Over the past six months, the American economy has been talked down relentlessly by newspaper columnists, presidential candidates and currency traders. Apparently that message hasn't reached shoppers in Boise, who braved the Idaho cold to launch an early morning "Black Friday" assault on the local mall.
The video is titled "mall madness," but what actually takes place is something less -- something more controlled -- than madness. Sure the Boise mall is chock full of high-pitched shrieking, indoor running, banging on display windows and the overwhelming of hapless security guards. Yet nobody gets seriously injured, and everybody seems to be having a great time with their loss of dignity.
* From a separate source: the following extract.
6.42, 28.84], [-9.4, 4.08, 28.71], [-3.66, 0.44, 28.65], [-8.34, 1.89, 28.18], [-0.93, 0.86, 28.13], [-2.66, 2.99, 28.15], [-0.97, 2.69, 28.06], [-6.93, 1.09, 27.59], [-7.08, 4.83, 27.58], [-5.37, 1.63, 27.15], [-11.19, 3.08, 26.99], [-4.49, 3.79, 26.83], [-10.16, 0.78, 26.77], [-7.69, 0.05, 26.31], [-8.37, 4.98, 25.02], [-7.14, 5.66, 25.98], [-5.52, 5.53, 25.33]], "relaxed_positions_A": [[-4.79, 4.98, 6.69], [-4.78, 0.63, 6.96], [-6.7, 6.36, 7.56], [-4.79, 2.85, 7.91], [-6.7, 4.08, 8.5], [-6.7, 1.27, 9.14], [-4.79, 5.96, 9.53], [-4.79, 3.11, 10.31], [-6.7, 4.47, 10.88], [-4.79, 0.79, 10.98], [-6.7, 6.77, 11.62], [-6.7, 2.35, 12.35], [-4.79, 4.94, 12.69], [-4.79, 0.52, 13.44], [-6.7, 6.47, 14.03], [-4.79, 2.82, 14.16], [-6.7, 4.16, 14.76], [-6.7, 1.3, 15.51], [-4.79, 5.99, 15.84], [-4.79, 3.13, 16.6], [-6.7, 4.46, 17.19], [-4.79, 0.82, 17.32], [-6.7, 6.77, 17.91], [-6.7, 2.35, 18.67], [-4.79, 4.94, 19.0], [-4.76, 0.53, 19.76], [-6.69, 6.55, 20.44], [-4.77, 2.83, 20.45], [-6.68, 4.22, 20.92], [-6.72, 1.57, 21.69], [-4.48, 5.99, 22.18], [-4.67, 3.07, 22.9], [-6.71, 4.25, 23.29], [-4.82, 0.67, 23.84], [-6.7, 6.7, 23.14], [-6.67, 2.12, 24.63], [-0.95, 4.98, 6.69], [-0.95, 0.63, 6.96], [-2.87, 6.36, 7.56], [-0.95, 2.85, 7.91], [-2.87, 4.08, 8.5], [-2.87, 1.27, 9.14], [-0.95, 5.96, 9.53], [-0.96, 3.11, 10.31], [-2.87, 4.47, 10.88], [-0.96, 0.79, 10.98], [-2.87, 6.77, 11.62], [-2.87, 2.35, 12.35], [-0.96, 4.94, 12.69], [-0.96, 0.52, 13.44], [-2.87, 6.47, 14.03], [-0.96, 2.82, 14.16], [-2.87, 4.16, 14.76], [-2.87, 1.3, 15.51], [-0.96, 5.99, 15.84], [-0.96, 3.13, 16.6], [-2.87, 4.46, 17.19], [-0.96, 0.82, 17.32], [-2.87, 6.77, 17.91], [-2.87, 2.35, 18.67], [-0.96, 4.94, 19.0], [-0.96, 0.52, 19.74], [-2.86, 6.47, 20.32], [-0.93, 2.8, 20.51], [-2.82, 4.15, 21.04], [-2.81, 1.27, 21.93], [-1.02, 6.04, 22.27], [-0.91, 3.19, 23.04], [-2.84, 4.52, 23.39], [-0.97, 0.87, 23.68], [-2.74, 6.67, 24.76], [-3.01, 2.61, 25.05], [-8.62, 4.98, 6.69], [-8.61, 0.63, 6.96], [-10.53, 6.36, 7.56], [-8.62, 2.85, 7.91], [-10.54, 4.08, 8.5], [-10.53, 1.27, 9.14], [-8.62, 5.96, 9.53], [-8.62, 3.11, 10.31], [-10.53, 4.47, 10.88], [-8.62, 0.79, 10.98], [-10.53, 6.77, 11.62], [-10.54, 2.35, 12.35], [-8.62, 4.94, 12.69], [-8.62, 0.52, 13.44], [-10.54, 6.47, 14.03], [-8.62, 2.82, 14.16], [-10.54, 4.16, 14.76], [-10.54, 1.3, 15.51], [-8.62, 5.99, 15.84], [-8.62, 3.13, 16.6], [-10.54, 4.46, 17.19], [-8.62, 0.82, 17.32], [-10.54, 6.77, 17.91], [-10.54, 2.35, 18.67], [-8.62, 4.94, 19.0], [-8.66, 0.52, 19.81], [-10.58, 6.42, 20.35], [-8.63, 2.88, 20.39], [-10.57, 4.13, 21.14], [-10.65, 1.2, 21.85], [-8.89, 5.94, 22.12], [-8.67, 3.05, 22.74], [-10.36, 4.37, 23.72], [-8.57, 0.77, 23.41], [-10.83, 6.67, 24.78], [-10.35, 1.93, 24.62], [-5.62, 6.59, 49.29], [-4.29, 6.07, 48.38], [-2.59, 6.3, 48.31], [-4.28, 4.25, 48.15], [-1.77, 3.99, 47.66], [-7.06, 0.42, 47.7], [-0.65, 1.75, 47.48], [-6.34, 2.52, 47.1], [-4.75, 6.86, 46.76], [-4.84, 3.28, 46.79], [-10.75, 1.88, 46.51], [-9.1, 1.41, 46.69], [-10.6, 3.68, 46.27], [-3.35, 2.6, 46.22], [-2.3, 0.32, 46.08], [-8.01, 3.89, 45.79], [-1.29, 5.3, 45.55], [-5.36, 4.32, 45.41], [-7.13, 6.4, 45.44], [-5.42, 6.11, 45.29], [-11.31, 4.66, 44.93], [-11.21, 1.09, 44.94], [-9.89, 5.39, 44.31], [-4.25, 6.43, 44.1], [-8.86, 0.26, 43.99], [-3.12, 3.94, 43.89], [-7.86, 2.79, 43.71], [-0.35, 3.59, 43.59], [-2.07, 1.44, 43.44], [-0.39, 1.79, 43.43], [-6.57, 2.48, 42.61], [-4.88, 2.8, 42.6], [-6.6, 0.69, 42.44], [-10.65, 1.45, 42.28], [-3.87, 0.35, 42.09], [-9.63, 4.04, 42.01], [-2.83, 5.15, 41.8], [-8.58, 6.25, 41.66], [-7.16, 3.24, 41.09], [-7.12, 6.94, 41.07], [-1.58, 5.46, 40.67], [-11.41, 5.08, 40.65], [-1.65, 7.26, 40.5], [-5.67, 6.23, 40.47], [-4.68, 3.98, 40.12], [-10.42, 0.34, 40.11], [-3.69, 1.74, 39.76], [-7.71, 0.71, 39.73], [-9.44, 2.89, 39.58], [-7.77, 2.5, 39.56], [-2.23, 1.03, 39.16], [-2.2, 4.72, 39.14], [-0.77, 1.71, 38.58], [-6.53, 2.82, 38.43], [-11.22, 3.93, 38.22], [-5.49, 0.33, 38.14], [-10.2, 6.52, 37.95], [-2.75, -0.01, 37.79], [-4.47, 5.17, 37.63], [-2.79, 5.49, 37.62], [-8.94, 6.15, 36.84], [-7.25, 6.47, 36.83], [-8.97, 4.36, 36.67], [-1.52, 5.12, 36.51], [-6.24, 4.02, 36.32], [-0.5, 0.42, 36.24], [-5.2, 1.53, 36.04], [-10.95, 2.63, 35.89], [-9.53, 6.91, 35.32], [-9.49, 3.32, 35.3], [-3.95, 1.85, 34.9], [-2.28, 1.46, 34.88], [-4.02, 3.64, 34.74], [-8.04, 2.62, 34.7], [-7.05, 0.37, 34.35], [-1.3, 4.01, 34.35], [-6.06, 5.4, 33.99], [-10.08, 4.37, 33.96], [-0.32, 6.56, 33.82], [-10.14, 6.17, 33.8], [-4.6, 4.7, 33.4], [-4.57, 1.1, 33.38], [-3.14, 5.38, 32.81], [-8.9, 6.49, 32.66], [-2.1, 0.31, 32.45], [-7.86, 4.0, 32.37], [-1.07, 2.9, 32.19], [-5.12, 3.66, 32.02], [-6.84, 1.55, 31.86], [-5.16, 1.87, 31.85], [-11.3, 2.55, 31.08], [-9.61, 2.87, 31.08], [-11.38, 0.76, 30.88], [-3.89, 1.52, 30.74], [-8.6, 0.42, 30.55], [-2.89, 4.12, 30.47], [-7.54, 5.1, 30.25], [-1.84, 6.31, 30.02], [-0.4, 3.37, 29.61], [-0.38, 7.03, 29.47], [-6.36, 5.51, 29.08], [-4.66, 5.22, 29.0], [-6.51, 0.01, 29.01], [-10.38, 6.4, 28.88], [-9.4, 4.07, 28.65], [-3.68, 0.43, 28.6], [-8.38, 1.86, 28.23], [-0.94, 0.85, 28.15], [-2.67, 2.98, 28.16], [-0.99, 2.67, 28.05], [-6.96, 1.09, 27.62], [-7.1, 4.82, 27.59], [-5.39, 1.69, 27.28], [-11.19, 3.06, 27.01], [-4.48, 3.78, 26.75], [-10.17, 0.76, 26.73], [-7.71, 0.04, 26.37], [-8.4, 4.95, 25.06], [-7.16, 5.66, 25.98], [-5.53, 5.55, 25.38]], "largest_force_eV_per_A": 0.02}, "notes_on_the_results": {"warnings": ["SrGeO₃'s bare levels, and so the dipole, are those of its partly filled plane, and may be far from a real surface's. So may the line-up, where the crystals hardly bond.", "The joined cell has rearranged, moving an atom of O in SrGeO₃ by 1.3 Å, and another search could end elsewhere."]}, "run_times": ["structure search with the learned potential PET-MAD and D3 (228 atoms): 774 s on 16 vCPUs (AMD EPYC).", "r²SCAN+rVV10 potentials and edges of a bulk crystal in our DFT code, 2 runs (12 to 30 atoms): 6 to 19 s each on 16 vCPUs (AMD EPYC, Intel Xeon).", "HSE06 band edges of a bulk crystal in our DFT code (12 atoms): 5 s on 16 vCPUs (AMD EPYC).", "HSE06 band edges of a bulk crystal in our DFT code (30 atoms): 25 s on 60 vCPUs (Intel Xeon).", "r²SCAN+rVV10 relaxation of a slab in our DFT code, 3 runs (108 to 228 atoms): 93 to 1,316 s each on 16 vCPUs (Intel Xeon).", "r²SCAN+rVV10 single point of a slab in our DFT code, 3 runs (108 to 228 atoms): 70 to 420 s each on 16 vCPUs (Intel Xeon)."]}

These are clearly the type of rabid consumers who have rabidly consumed before. While, this year, they might be jockeying for first in line for the flat-screen HD TV or the Hannah Montana merchandise, 2007's holiday shoppers have internalized the lessons of relative moderation learned from previous years when they had their minds and elbows set on portable DVD players and Tickle Me Elmo dolls.
Countrywide, Black Friday sales were up 8.3 percent from last year, surprising analysts who thought all of this subprime discussion could serve as a stark reminder to what can happen to those who spend too much money that doesn't really belong to them.
And all those bad-talking economic naysayers win Idle Threat of the Week for November 19th to 25th. To paraphrase broadcast legend Chris Berman: You can not stop the American consumer, you can only hope to get out of his way as he lunges for the last Play Station 3.